To spur investment and economic growth, the State Bank of Pakistan (SBP) dropped interest rate on September 12, 2015, by 50 basis points (0.50%), bringing it down to now 6%. In essence a good move, as the arising risk to banking spreads (from lower lending rates) comes at a time when inflation is at a historic low in over 30 years and likely to stay that way – at least in the near-term – due to an increasingly bearish outlook on the global oil and commodity prices. However, in doing so, the risk SBP does assume is that unless in the coming days it is very vigilant and pro-active in its oversight cum management of the national financial institutions, the slightly weaker or smaller banks of the country will suddenly become quite vulnerable; either to closures or acquisitions by the bigger banks. If this begins to happen then this in itself would be an undesirable outcome because it can in-turn lead to three things: First, we may witness further exiting of the foreign banks from the Pakistani banking sector – most western banks (Citi, BOA, HSBC, Barclays, etc) have already departed citing high risk and low returns. Second, new/revised capital standards will become necessary in an already difficult period for the small banks, thereby creating further uncertainty and financial instability for these smaller banks, and most important, third, with large banks becoming larger, competition per se will decline in the financial markets raising renewed concerns on anti-trust and predatory lending to the private sector consumers. And all this, as we know, can end up defeating the original purpose of promoting investment and economic growth!

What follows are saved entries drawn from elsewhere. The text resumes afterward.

With PBE, we obtain for hexagonal perovskite BaVS3 a cell volume per atom of 22.4 A^3/atom. Measurements on it find a volume of 22.06 Å³/atom (diffraction). With r²SCAN+D3(BJ), we obtain for ordered NbS1.5Te0.5 in Pmn2_1 a cell volume per atom of 21.6 A^3/atom. Calculations on ordered Cd0.5Zn0.5Te in P-4m2 (ε_[100] = -1%, uniaxial) with MACE-MPA-0 (machine-learned potential) yield a cell volume per atom of 33.0 A^3/atom. With r2SCAN, we obtain for TaNbP2 in Imm2 (+1.5% uniaxial strain along [010]) a cell volume per atom of 15.9 A^3/atom. Calculations on GeSi5 in Pmma (ε_[010] = -1.6%, uniaxial) with PBE yield a cell volume per atom of 20.7 A^3/atom. Calculations on Ti4AlGeC2 in P-6m2 (+1.2% equibiaxial strain in (0001)) with PET-OMat-S (machine-learned potential) yield a cell volume per atom of 14.0 A^3/atom. With CHGNet 0.3.0+D3(BJ) (machine-learned potential), we obtain for cubic CsPbF3 (ε_[001] = -1%, uniaxial) a cell volume per atom of 22.8 A^3/atom. Experimentally, unstrained CsPbF3 (Pm-3m) has a volume of 21.77 Å³/atom (diffraction). Calculations on zinc-blende BeS in F-43m with PBEsol+D3(BJ) yield a cell volume per atom of 13.5 A^3/atom. With PBEsol, we obtain for YSc2InN4 in I4/mmm a cell volume per atom of 12.3 A^3/atom. Calculations on AgSiF6 in P-1 with SevenNet-l3i5 (machine-learned potential) yield a cell volume per atom of 13.2 A^3/atom. With CHGNet 0.3.0 (machine-learned potential), we obtain for MnFePd6 in Fm-3m (+1.5% equibiaxial strain in (001)) a cell volume per atom of 15.0 A^3/atom. With PBEsol, we obtain for InGaScAlO6 in Cm (+1.2% equibiaxial strain in (001)) a cell volume per atom of 12.0 A^3/atom. With MACE-MPA-0+D3(BJ) (machine-learned potential), we obtain for wurtzite AlAs in P63mc (+3% biaxial strain in the (0001) plane) a cell volume per atom of 23.8 A^3/atom. When unstrained AlAs (F-43m) is measured, the volume is 22.67 Å³/atom (diffraction). With SCAN, we obtain for HfSiO4 in Cmmm a cell volume per atom of 10.0 A^3/atom. Experiment gives HfSiO4 (I41/amd) a volume of 10.73 Å³/atom (diffraction). Calculations on ZrTiCl8 in P2 (+1% biaxial strain in the (001) plane) with PBE+D3(BJ) yield a cell volume per atom of 26.6 A^3/atom. Calculations on CrMoO6 in P4/mmm (at 7.5 gigapascals) with PET-MAD-S 1.6 (machine-learned potential) yield a cell volume per atom of 12.3 A^3/atom. With PET-MAD-S 1.6 (machine-learned potential), we obtain for SnC3 in Imm2 a cell volume per atom of 10.4 A^3/atom. Calculations on WSSe in P-3m1 with optB88-vdW yield a cell volume per atom of 20.0 A^3/atom. Calculations on zinc-blende ZnS (ε_[111] = -1%, uniaxial) with WC yield a cell volume per atom of 19.2 A^3/atom. In the lab, unstrained ZnS (F-43m) shows a volume of 20.51 Å³/atom (diffraction). With r2SCAN, we obtain for Sr2HfTiO6 in Amm2 (-1.2% uniaxial strain along [100]) a cell volume per atom of 13.0 A^3/atom. Calculations on Cu2AuIn in F-43m (at 16 GPa) with SevenNet-l3i5 (machine-learned potential) yield a cell volume per atom of 14.4 A^3/atom. With PET-OMat-S (machine-learned potential), we obtain for RuCo2NiSi8 in Pmmm a cell volume per atom of 13.6 A^3/atom. With PBEsol, we obtain for ordered Sn0.75Ge0.25O2 in C2/m a cell volume per atom of 11.5 A^3/atom. With r2SCAN, we obtain for NbO2 in I4_1/amd (-1.5% equibiaxial strain in (110)) a cell volume per atom of 11.6 A^3/atom. As measured, unstrained NbO2 (I41/a) has a volume of 11.69 Å³/atom (diffraction).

First-principles data

Compound, Space group, Method, Result
HgIn2SnI4, "C2/m, no. 12", r²SCAN+rVV10, mean atomic volume 36.5 Å^3/atom
AgP4N7, Pmn21, r²SCAN shifted to the HSE06 gap, long-wavelength refractive index 2.03; electronic part of the relative permittivity (εel) 4.11; real refractive index (589 nm) 2.06; optical birefringence (λ → ∞) 0.043; birefringence Δn at 589 nm 0.046; Abbe number 41
K2Ge3Te5, "C2/m, no. 12", r²SCAN+rVV10, distance between the nearest germanium and tellurium atoms 2.65 Å; distance between the nearest potassium and tellurium atoms 3.49 Å
C20H20S2, "P-1, no. 2", r²SCAN+rVV10, ⟨q_Bader⟩(C) -0.03 e; ⟨q_Bader⟩(H) 0.01 e; ⟨q_Bader⟩(S) 0.22 e
SrPt4P6, "C2/c, no. 15", r²SCAN, "Pt 5d PDOS per atom integrated over occupied states 8.8; platinum 5d band centre (filled states only, valence band top at zero) -3.81 eV; P 3p PDOS per atom integrated over occupied states 3.6; phosphorus 3p band centre (filled states only, valence band top at zero) -4.02 eV"
NH4Ho(SO4)2·H2O, "P21/c, no. 14", r²SCAN, formation energy -1.58 eV atom⁻¹
CsSc(HPO4)2, "P21/c, no. 14", r²SCAN+SOC, energy separation of the spin-split valence bands 0.00 meV; valence-band spin-splitting constant 0.00 eV Å; magnitude of the conduction-band spin splitting 0.00 meV; spin-splitting parameter α of the conduction band 0.00 eV Å
TlCaSBr, "R3m, no. 160", HSE06, computed minimum vertical gap between the valence and conduction bands 3.59 eV; computed energy gap including spin-orbit interaction 2.94 eV; computed spin-orbit-corrected direct band-gap energy 3.46 eV
Mg4NiPd3, "R-3m, no. 166", r²SCAN, mean atomic volume 15.2 Å^3/atom
Ba2Au6GeSi, "C2/m, no. 12", r²SCAN, formation energy -0.53 eV atom⁻¹
ScZr2Sn2, "P4/mbm, no. 127", r²SCAN, bulk resistivity times mean free path along the axis where the product is largest 50.7 ×10⁻¹⁶ Ω m²
Hf2TaAu, P4/mmm, r²SCAN, bulk resistivity times mean free path along the axis where the product is largest 16.1 ×10⁻¹⁶ Ω m²
Rb2BiScTe4, P2/m, r²SCAN+rVV10, hole effective mass along the a axis 0.84 m_e; hole effective mass along the b axis 1.1 m_e; hole effective mass mh* normal to the (001) plane 11 m_e
Mg3Sn5, "Cmmm, no. 65", r²SCAN, ⟨q_Bader⟩(Mg) 1.48 e; ⟨q_Bader⟩(Sn) -0.89 e
CsTl2HgCl5, "I4/mcm, no. 140", r²SCAN+rVV10, "Cs 5p PDOS per atom integrated over occupied states 6.0; cesium 5p band centre (filled states only, valence band top at zero) -6.72 eV; Tl 6s PDOS per atom integrated over occupied states 1.9; thallium 6s band centre (filled states only, valence band top at zero) -3.16 eV; Tl 6p PDOS per atom integrated over occupied states 0.8; Hg 5d PDOS per atom integrated over occupied states 10"
beta-PdBi2, -, r²SCAN+rVV10, Im ε_inter at ħω = 0.5 eV 39; Im ε_inter at ħω = 0.75 eV 15; Im ε_inter at ħω = 1 eV 16; Im ε_inter at ħω = 1.25 eV 20; Im ε_inter at ħω = 1.5 eV 27; Im ε_inter at ħω = 2 eV 25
Computed values

r2SCAN, for the best-conducting or the mean polarisation predicts that CuAl (Pm-3m) has an energy of the lowest plasmon for the best-conducting or the mean polarisation of 16.52 eV. r²SCAN predicts that samarium(III) telluride (Pnma) (remark: 4f moments left out) has a magnetic moment of 0.00 μB/atom. derived from perturbation theory for the dielectric response (r2SCAN) predicts that lutetium oxyiodide (Pmmn) has a difference between the two largest principal indices of 0.154. G0W0 from r2SCAN (with r2SCAN's spin-orbit coupling added) predicts that Cd2P3Cl (C2/c) has a calculated least direct gap by G0W0 with spin-orbit coupling of 2.54 eV and a calculated excess of the least direct gap over the band gap by G0W0 with spin-orbit coupling of 0.45 eV.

Within HSE06+D3(BJ), C10H6Tl2F4N4 (space group C2/m) (at 3 GPa) (remark: doubtful) is found to have a hole mass (harmonic mean over directions) of 2.107 m_e.

Fe5Co2Pt2Ni (space group P4mm, tetragonal) (biaxially strained by +2.4% in the (100) plane) was studied in SevenNet-l3i5 (machine-learned potential), where its volume equals 12.6 Å³ per atom.

Within AM05, MnPtCu2 (space group I4/mmm, tetragonal) (↑↑↓ spin order) is found to have a density of states within about 0.4 eV of the Fermi level of 0.491 states/eV per atom, a spin polarisation near the Fermi level of -7.88 %, a largest spin moment on one atom of 3.568 μB and an energy relative to the parallel start of 90.08 meV per Mn atom.

CoCrRhSe4 (space group Cm, monoclinic) (in the unit cell of CoTiRhSe4) was studied in r2SCAN, where its density of states within about 0.2 eV of the Fermi level equals 0.372 states/eV per atom, its spin polarisation near the Fermi level equals 54.81 % and its largest spin moment on one atom equals 3.152 μB.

Setting of interest rates in any economy entails hard choices which are naturally preceded by the overall vision policymakers hold for an economy and by market projections that are carefully crafted by their team, using hard core market data. The broad decision being about the preference of the policymakers: on whether to reinforce safety or to reintroduce risk in the financial system. For example, after the faith in the U.S. financial system had been broken owing to a string of bank runs and failures during the Great Depression, the United States started insuring customer deposits to re-instill this lost faith. However, in deep contrast China today wants to do the opposite by introducing deposit insurance obligations to be assumed by the Chinese banks. In doing so, Beijing instead is looking to shake the public’s faith, namely the long held belief that the government will bail out troubled banks. As the present Chinese leadership moves to restructure its state-run economy, such banking reform is considered critical. To help bolster consumer demand in the country and wean itself off growth fueled by cheap credit, China needs its banks to take a more market-driven approach. Meaning: to make smarter loans to companies and individuals, and to accept the consequences when they don’t work out.

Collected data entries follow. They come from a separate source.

Calculated properties

Sn on ZnO(10-10); r2SCAN with HSE06 band edges (remark: this method failed its lab check); n-type Schottky barrier height: -0.08 eV; p-type Schottky barrier height: 2.58 eV
TiZn2 on GaN(000-1); r2SCAN with HSE06 band edges (remark: this method failed its lab check); n-type Schottky barrier height: 0.47 eV; p-type Schottky barrier height: 2.68 eV
Hf5Si3 on ZnO(10-10); r2SCAN with HSE06 band edges (remark: this method failed its lab check); n-type Schottky barrier height: -0.39 eV; p-type Schottky barrier height: 2.89 eV
ScNi2Ga contact on 4H-SiC(000-1); r2SCAN with HSE06 band edges (remark: this method failed its lab check); n-type Schottky barrier height: 1.13 eV; p-type Schottky barrier height: 2.01 eV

Simulation summary

Task: estimate the TASK result for CdThBr6 in C2/m.
Answer: direction-averaged hole mass mh (harmonic mean) 1.978 m_e

Task: estimate the rVV10 result for calcium stannate in C2/m.
Answer: frequency of the lowest Γ-point optical mode (negative values denote imaginary frequencies) 50.71 cm⁻¹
Zr2RuN (P63/mmc), on the lattice of Zr2RuC by DFT-LDA => N(E) within ~0.2 eV of E<sub>F</sub> 0.422 states/eV per atom
Ag (Fm-3m, cubic), external pressure of 3 GPa by DFT (PBE) (remark: doubtful) => N(E) within ~0.2 eV of E<sub>F</sub> 0.258 states/eV per atom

Task: estimate the GW (G₀W₀@PBEsol) result for ordered Al0.25Ga0.75P (P-43m).
Answer: calculated bandgap energy 2.05 eV

Q: What does DFT-PBEsol give for a (001) film of WSi2 (about 12 Å thick, with Ge for the outermost Si)?
A: The calculated bandgap energy is 0.00 eV.

Task: estimate the MS2 result for ordered Si0.25Ge0.75 (Cm).
Answer: calculated bandgap energy 0.52 eV

Task: estimate the HSE06@PBE result for a (001) slab of B1 RbF (8.4 Å thick film).
Answer: calculated bandgap energy 6.79 eV
In the lab, bulk RbF (Fm-3m) shows a band gap of 10.4 eV.

Task: estimate the DFT (LDA) result for a (110) slab of PbTe (Fm-3m) (13.5 Å thick film).
Answer: calculated bandgap energy 0.61 eV
Experimentally, bulk PbTe (Fm-3m) has a band gap of 0.29 eV (powder, diffuse reflectance).

Q: What does PBE0@PBE give for a (110) slab of GaP (5.8 Å thick film)?
A: The calculated bandgap energy is 1.79 eV.
Measurements on bulk GaP (zincblende, F-43m) find a band gap of 2.25 eV (indirect).

Q: What does vdW-DF-C09 give for Sr2Ca2SnGe (Pmn21)?
A: The calculated bandgap energy is 0.33 eV.

Q: What does DFT-PBE give for a (010) slab of ordered Hf0.5Ti0.5N (C2/m) (4.6 Å thick film)?
A: The calculated bandgap energy is 0.00 eV.

Q: What does HSE06@PBE give for α-GeSe (Pnma)?
A: The calculated bandgap energy is 1.15 eV.
Experiment gives GeSe (Pnma) a band gap of 1.16 eV (orthorhombic).

Task: estimate the DFT-PBE result for a (010) slab of CoPtNi (Imm2) (7.3 Å thick film).
Answer: calculated bandgap energy 0.00 eV

Task: estimate the AM05 result for the (100) surface of PtCu5 (C2/m) (15.7 Å film).
Answer: calculated bandgap energy 0.00 eV

Task: estimate the rVV10 result for a two-dimensional structure of TaWS4 (Cm) (1-layer slab).
Answer: calculated bandgap energy 0.00 eV

Task: estimate the DFT-PBE result for a (010) slab of ordered Ga1.5Al0.5S3 (Cm) (3.7 Å thick film).
Answer: calculated bandgap energy 1.34 eV

Task: estimate the DFT-r2SCAN result for the (100) surface of GdCuAs2 (P4/nmm) (7.9 Å film).
Answer: calculated bandgap energy 0.00 eV

Q: What does r2SCAN+rVV10 give for a (110) slab of TiNbSi4 (F222) (4.2 Å thick film)?
A: The calculated bandgap energy is 0.00 eV.

Q: What does HSE06@PBE give for a (010) slab of InGaAlN3 (Cm) (9.7 Å thick film)?
A: The calculated bandgap energy is 2.37 eV.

First-principles data

DyCrO4 (I4122) was studied in r2SCAN+U shifted to the HSE06 gap, where its refractive index extrapolated to infinite wavelength equals 2.16, its high-frequency dielectric constant ε_∞ equals 4.65, its refractive index at 589 nm equals 2.50, its Δn(λ → ∞) equals 0.178, its Δn(589 nm) equals 0.161 and its threshold energy for direct absorption of 1 per micrometer equals 2.32 eV. tetragonal SrLaPt2 (P4/mmm, No. 123) was studied in r2SCAN, where its lanthanum 5d occupation number per atom equals 2.2, its mean energy of the filled lanthanum 5d states measured from the Fermi level equals -3.16 eV, its lanthanum 4f occupation number per atom equals 0.2, its mean energy of the filled lanthanum 4f states measured from the Fermi level equals -2.72 eV, its platinum 5d occupation number per atom equals 9.2 and its mean energy of the filled platinum 5d states measured from the Fermi level equals -2.99 eV. SrPdPtAl2 (P4/nmm) was studied in r2SCAN, where its electric field gradient V_zz at Sr equals 1.88 ×10²¹ V/m², its η_Q(Sr) equals 0.00, its Sr quadrupolar coupling constant C_Q (absolute value) equals 13.9 MHz, its maximum strontium nuclear quadrupole resonance (NQR) frequency equals 2.31 MHz, its electric field gradient V_zz at Pd equals 9.90 ×10²¹ V/m² and its η_Q(Pd) equals 0.00. orthorhombic La2Mg4CuAg (Amm2, No. 38) was studied in r2SCAN, where its interband imaginary permittivity ε″ at 3 eV equals 5.5 and its interband imaginary permittivity ε″ at 5 eV equals 4.8.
CaO₃Os (space group Cmcm) was studied in r²SCAN, where its volume equals 11.4 Å3/atom.
Within r²SCAN, Lu₂RuZn (space group P4/mmm) is found to have a volume of 19.4 Å3/atom.
Within r²SCAN, AsKS₂ (space group Cc) is found to have a volume of 29.0 Å3/atom.
Within r²SCAN, HgLi₂ (space group P6/mmm) is found to have a volume of 17.1 Å3/atom.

Computed values

We ran GGA-PBEsol on a (11-20)-oriented trigonal SrCuO6I surface (P312, no. 149) (7.7 Å film) and found that its surface energy is 1.0 J m-2.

Similarly, our policymakers also will have to grapple with the prevailing ground realities and the specific banking requirements pertaining to the Pakistani economy. If we look at the lending portfolio of the Pakistani Banks in the last 3 years, the numbers present a very bleak picture where bulk (nearly 75-80%) of the lending by the domestic banks is being done to the government itself. So, basically the biggest beneficiary in effect of this reduced rate will be the government itself, and this reality in itself is quite unhealthy for the prospects of meaningful investment and growth in an economy due to a number of reasons:
1) As the banking spread comes under pressure the obvious inclination on their part would be to further increase their lending portfolio to the state, especially when the Pak government is also borrowing at market rates, meaning, at the same rate as the private sector – ‘Sovereign Lending’, as we know, is considered risk free and in most developed countries done at close to a ‘nil’ lending rate. And such a development will also mean that the private sector in the process will get further ‘crowded out’.
2) The private sector is always a more efficient user of capital than the state. By diverting the bulk of capital to the public sector domain we will not only be settling for a less return on our capital and investments, but will also be affecting out national competitiveness. A fact, which is already beginning to show up in our falling exports.

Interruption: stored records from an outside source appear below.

compound; symmetry; theory; remark; E_mix (ref. LaCo2As2 and LaCo2Sb2, both I4/mmm) [meV/atom]
ordered LaCo2Sb0.5As1.5; Amm2; WC; doubtful: it includes the strain energy of another functional's geometry; 8.450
Q: What does DFT (LDA) give for ordered Ge0.5Si0.5O2 (Cmmm) (biaxial ε∥ = -1%, (001) plane)?
A: The hole effective mass mh* harmonically averaged over directions is 1.219 mₑ, the elastic strain energy is 2.653 meV per atom and the average in-plane stress (σxx + σyy)/2 (tensile > 0) is -5.093 GPa.

Q: What does DFT-r2SCAN give for Nb3WMo3 (R3m) (biaxial ε∥ = +2%, (0001) plane)?
A: The DOS near EF (about ±0.2 eV) is 0.752 states/eV per atom, the elastic strain energy is 13.87 meV per atom and the average in-plane stress (σxx + σyy)/2 (tensile > 0) is 6.442 GPa.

Simulation summary

Q: What does r²SCAN give for Nb2MoC3 in P63/mmc?
A: The formation energy is -0.42 eV/atom.

Q: What does r2SCAN, for the best-conducting or the mean polarisation give for PbNbS2 in P63/mmc?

3) Though lending rate and investment do have a proven correlation in mature economies, here in Pakistan a mere rate reduction will not automatically translate into an enhanced investment level. Pakistani financial environment is already a victim of a predatory lending culture owing to: an absence of chapter-11/bankruptcy laws, borrowing preconditions still largely continuing from the 70s period when the rules heavily tilted in favour of the state lender, and last but least, an obsolete view on tangible securities and personal guarantees held deer on lending pre-requisites by nearly all the banks in Pakistan, which not only shifts the risk entirely on the borrower, but also makes it virtually impossible for start-ups, and small and medium sector enterprises (SME) to obtain loans. Innovations need entrepreneurial start-ups and SME, as we know, is always the real engine of equitable growth and job creation in any economy, e.g.: Germany’s Middle stats.
Not taking any credit away from our economic policymakers from their bold and a courageous move of reducing the interest rate to an indeed very interesting level of 6%, they would be well advised to stop here for now and instead reflect on how to optimise results of this initiative, because the rate reduction itself was perhaps the easier part. The real challenges now lie ahead where they need to ensure that the bringing down of the interest rate also in-turn tangibly translates to sustainable and productive investment and that too in a manner which is inclusive, equitable, and allocates capital and resources to the most efficient users.